■ Exercise objective ■
Write out, from the entries below, exactly the lines that run between the lines holding "Task: estimate the PET-MAD" and "Answer: computed band-gap energy 0.96 eV", inclusive, and stop there.

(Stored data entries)
Simulation summary

Task: estimate the PET-MAD (a learned potential that was trained on r2SCAN), at its own relaxed structure and not DFT's result for beta-Na2S2.
Answer: formation energy -1.01 eV per atom
Measurements on Na2S2 (P63/mmc) find a formation enthalpy of -398 kJ/mol (powder, 298.15 K, experimental value quoted from the National Bureau of Standards tables).

Task: estimate the DD-r2SCANH with spin-orbit coupling result for orthorhombic Ag2PdO2 (Immm, No. 71) (structure from r2SCAN relaxation).
Answer: computed band-gap energy 0.96 eV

TaInO4 (Cmmm) was studied in r²SCAN, where its V/N equals 12 Å3/atom. Experimentally, TaInO4 (P2/c) has a volume of 11.98 Å³/atom (diffraction).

■ Exercise response ■
Task: estimate the PET-MAD (a learned potential that was trained on r2SCAN), at its own relaxed structure and not DFT's result for beta-Na2S2.
Answer: formation energy -1.01 eV per atom
Measurements on Na2S2 (P63/mmc) find a formation enthalpy of -398 kJ/mol (powder, 298.15 K, experimental value quoted from the National Bureau of Standards tables).

Task: estimate the DD-r2SCANH with spin-orbit coupling result for orthorhombic Ag2PdO2 (Immm, No. 71) (structure from r2SCAN relaxation).
Answer: computed band-gap energy 0.96 eV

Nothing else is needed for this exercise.